Description
“Reading this courageous book feels like the beginning of a social and personal awakening...I can’t stop thinking about it.”—Brené Brown, PhD, author of Atlas of the Heart
For readers of Emergent Strategy and Dare to Lead, an activist's roadmap to long-term social justice impact through four simple shifts.
We need a fundamental shift in our values--a pivot in how we think, act, work, and connect. Despite what we’ve been told, the most critical mainspring of social change isn’t coalition building or problem analysis. It’s healing: deep, whole, and systemic, inside and out.
Here, Shawn Ginwright, PhD, breaks down the common myths of social movements--a set of deeply ingrained beliefs that actually hold us back from healing and achieving sustainable systemic change.
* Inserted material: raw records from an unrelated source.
With DFT-r2SCAN, we obtain for Ni4Cu2Al (space group P21/m) a magnetic moment of 0.00 μB/atom.
With DFT-r2SCAN, we obtain for Fe2Ni5Ga (space group Fmmm) a magnetic moment of 1.04 μB/atom.
With r2SCAN+U+rVV10, we obtain for Cu2MnBr6 (space group C2/c) a magnetic moment of 0.33 μB/atom.
With DFT-r2SCAN, we obtain for YZrSi (space group P4/nmm) a magnetic moment of 0.00 μB/atom.
Calculations on C15 YFe2 with DFT-r2SCAN yield a magnetic moment of 1.23 μB/atom. In experiments on it, the saturation moment per atom is 0.967 μB (0 K).
With DFT-r2SCAN, we obtain for Mg2CrIr5B2 (space group P4/mbm) a magnetic moment of 0.00 μB/atom.
With DFT-r2SCAN, we obtain for Ba4GdTc3O12 (space group C2/m) a magnetic moment of 0.00 μB/atom.
Calculations on CoPd2Ag (space group R3m) with DFT-r2SCAN yield a magnetic moment of 0.63 μB/atom.
With DFT-r2SCAN, we obtain for CaEu2UO6 (space group P21/c) a magnetic moment of 1.40 μB/atom.
With DFT-r2SCAN, we obtain for Ca2PdRuO6 (space group C2/m) a magnetic moment of 0.20 μB/atom.
Calculations on Zr8Co2Pd (space group C2/m) with DFT-r2SCAN yield a magnetic moment of 0.00 μB/atom.
With r2SCAN+U+rVV10, we obtain for C6H13Cl2Fe2NO11 (space group Cc) a magnetic moment of 0.00 μB/atom.
With DFT-r2SCAN, we obtain for ScMn6Sn4Ge2 (space group Amm2) a magnetic moment of 0.00 μB/atom.
With DFT-r2SCAN, we obtain for Ba2LaIrO6 (space group Fm-3m) a magnetic moment of 0.20 μB/atom.
With r2SCAN+U+rVV10, we obtain for MnVCl6 (space group P1) a magnetic moment of 0.75 μB/atom.
Calculations on VPtGe (space group P21/m) with DFT-r2SCAN yield a magnetic moment of 0.00 μB/atom.
Calculations on HfMn2Pt8 (space group C2/m) with DFT-r2SCAN yield a magnetic moment of 0.00 μB/atom.
With r2SCAN+U, we obtain for Rh2O3(II)-type iron(III) oxide (space group Pbcn) a magnetic moment of 0.00 μB/atom. In the lab, Fe2O3 (γ, Fd-3m) shows a saturation moment per atom of 0.49 μB (approximate).
With r2SCAN+rVV10, we obtain for Rb2UTe4 (space group I4/mmm) a magnetic moment of 0.00 μB/atom.
Calculations on Cs2UNp2Te6 (space group C2/m) with r2SCAN+rVV10 yield a magnetic moment of 0.91 μB/atom.
With DFT-r2SCAN, we obtain for PdS2O7 (space group P21/c) a magnetic moment of 0.00 μB/atom.
With r2SCAN+U, we obtain for NaCoAsO4 (space group R-3) a magnetic moment of 0.43 μB/atom.
With DFT-r2SCAN, we obtain for Ra2AmOsO6 (space group Fm-3m) a magnetic moment of 0.30 μB/atom.
With r2SCAN+U, we obtain for Tl2PbNpCl8 (space group P2/m) a magnetic moment of 0.25 μB/atom.
With DFT-r2SCAN, we obtain for V3Mo2Pd (space group P4/mmm) a magnetic moment of 0.00 μB/atom.
With DFT-r2SCAN, we obtain for TaNb2Fe5B2 (space group P4/mbm) a magnetic moment of 0.04 μB/atom.
With r2SCAN+U, we obtain for CsK2PuO5 (space group Immm) a magnetic moment of 0.00 μB/atom.
With r2SCAN+U, we obtain for Sr3CuFe2O9 (space group P-3m1) a magnetic moment of 0.41 μB/atom.
Calculations on Sr3Fe2O6 (space group R-3c) with r2SCAN+U yield a magnetic moment of 0.00 μB/atom.
With DFT-r2SCAN, we obtain for Fe2VS4 (space group P-1) a magnetic moment of 0.00 μB/atom.
With DFT-r2SCAN, we obtain for La8Co2Ir (space group C2/m) a magnetic moment of 0.00 μB/atom.
Calculations on Zr8Co2IrCu (space group C222) with DFT-r2SCAN yield a magnetic moment of 0.03 μB/atom.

{"formula": "Cs3K(NO3)2", "sg": "P-3m1, trigonal", "xc": "r2SCAN shifted to the HSE06 gap", "onset of direct absorption at 1 per μm [eV]": 3.02, "calculated onset above band gap [eV]": 0.04, "onset of direct absorption at 10 per μm [eV]": 3.05, "direct absorption at 589 nm [per μm]": 0.00, "efficiency of an ideal solar cell 0.5 μm thick by direct absorption [%]": 1.5}
{"formula": "PbTiSiO5", "sg": "C2/c, monoclinic", "xc": "r2SCAN shifted to the HSE06 gap", "onset of direct absorption at 1 per μm [eV]": 3.46, "calculated onset above band gap [eV]": 0.26, "onset of direct absorption at 10 per μm [eV]": 3.68, "direct absorption at 589 nm [per μm]": 0.00, "efficiency of an ideal solar cell 0.5 μm thick by direct absorption [%]": 1.6}
{"formula": "BaSmCuO2(BO3)", "sg": "P4bm, tetragonal", "xc": "r2SCAN shifted to the HSE06 gap", "remark": "4f levels left out", "onset of direct absorption at 1 per μm [eV]": 3.72, "calculated onset above band gap [eV]": 0.84, "onset of direct absorption at 10 per μm [eV]": 3.72, "direct absorption at 589 nm [per μm]": 0.00, "efficiency of an ideal solar cell 0.5 μm thick by direct absorption [%]": 0.4}
{"formula": "C4H10DyN3O12", "sg": "P-1, triclinic", "xc": "r2SCAN+rVV10 shifted to the HSE06 gap", "remark": "4f levels left out", "onset of direct absorption at 1 per μm [eV]": 5.26, "calculated onset above band gap [eV]": 0.07, "onset of direct absorption at 10 per μm [eV]": 6.53, "direct absorption at 589 nm [per μm]": 0.00, "efficiency of an ideal solar cell 0.5 μm thick by direct absorption [%]": 0.0}
{"formula": "Cs5H3I2", "sg": "C2/m", "xc": "r2SCAN+rVV10 shifted to the HSE06 gap", "onset of direct absorption at 1 per μm [eV]": 3.82, "calculated onset above band gap [eV]": 0.02, "onset of direct absorption at 10 per μm [eV]": 4.48, "direct absorption at 589 nm [per μm]": 0.00, "efficiency of an ideal solar cell 0.5 μm thick by direct absorption [%]": 0.2}
{"formula": "Rb2SnBr2Cl4", "sg": "I4/mmm, tetragonal", "xc": "r2SCAN+rVV10 shifted to the HSE06 gap", "onset of direct absorption at 1 per μm [eV]": 3.60, "calculated onset above band gap [eV]": 0.53, "onset of direct absorption at 10 per μm [eV]": 4.44, "direct absorption at 589 nm [per μm]": 0.00, "efficiency of an ideal solar cell 0.5 μm thick by direct absorption [%]": 0.8}
{"formula": "TlMnScF6", "sg": "P312, trigonal", "xc": "r2SCAN+U shifted to the HSE06 gap", "onset of direct absorption at 1 per μm [eV]": 5.82, "calculated onset above band gap [eV]": 0.40, "onset of direct absorption at 10 per μm [eV]": 6.98, "direct absorption at 589 nm [per μm]": 0.00, "efficiency of an ideal solar cell 0.5 μm thick by direct absorption [%]": 0.0}
{"formula": "samarium oxybromide (SmOBr)", "sg": "P4/nmm, tetragonal", "xc": "r2SCAN+rVV10 shifted to the HSE06 gap", "remark": "4f levels left out", "onset of direct absorption at 1 per μm [eV]": 6.18, "calculated onset above band gap [eV]": 0.59, "onset of direct absorption at 10 per μm [eV]": 6.33, "direct absorption at 589 nm [per μm]": 0.00, "efficiency of an ideal solar cell 0.5 μm thick by direct absorption [%]": 0.0}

Computed values

crystal; system; method; remark; ionization potential (IP) [eV]
cadmium(II) fluoride; sheet, uniaxial strain of +1.6% parallel to the shortest primitive vector; RPBE; -; 8.55
ZnSnO2; sheet; LDA; doubtful; 5.04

He shows us why these frames don’t work, proposing instead four revolutionary pivots for better activism and collective leadership:
Awareness: from lens to mirror
Connection: from transactional to transformative relationships
Vision: from problem-fixing to possibility-creating
Presence: from hustle to flow
Supplemented with reflections, prompts, cutting-edge research, and the author’s own insights and lived experience as an African American social scientist, professor, and movement builder, The Four Pivots helps us uncover our obstruction points. It shows us how to discover new lenses and boldly assert our need for connection, transformation, trust, wholeness, and healing. It gives us permission to create a better future--to acknowledge that a broken system has been predefining our dreams and limiting what we allow ourselves to imagine, but that it doesn’t have to be that way at all. Are you ready to pivot?
About the Author
SHAWN GINWRIGHT is one of the nation's leading innovators, provocateurs, and thought leaders for youth. He received his Ph.D. from the University of California, Berkeley and currently serves as Professor of Education and Africana Studies at San Francisco State University. He has received numerous prestigious awards, including a Fulbright Scholarship from the U.S. State Department and honors from the National CARES Mentoring Movement. Dr. Ginwright currently serves as the chairman of the board of directors for the California Endowment. He also serves on the advisory board for the Center for Information and Research on Civic Learning at the Jonathan Tisch College of Citizenship and Public Service at Tufts University. Dr. Ginwright is the previous author of Hope and Healing in Urban Education: How Activists and Teachers are Reclaiming Matters of the Heart (Routledge, 2016); Black Youth Rising, Activism and Radical Healing in Urban America (Teachers College Press, 2010); Black in School - Afrocentric Reform, Black Youth and the Promise of Hip-Hop Culture (Teachers College Press, 2004); and co-editor of Beyond Resistance! Youth Resistance and Community Change: New Democratic Possibilities for Practice and Policy for America's Youth (Routledge, 2006).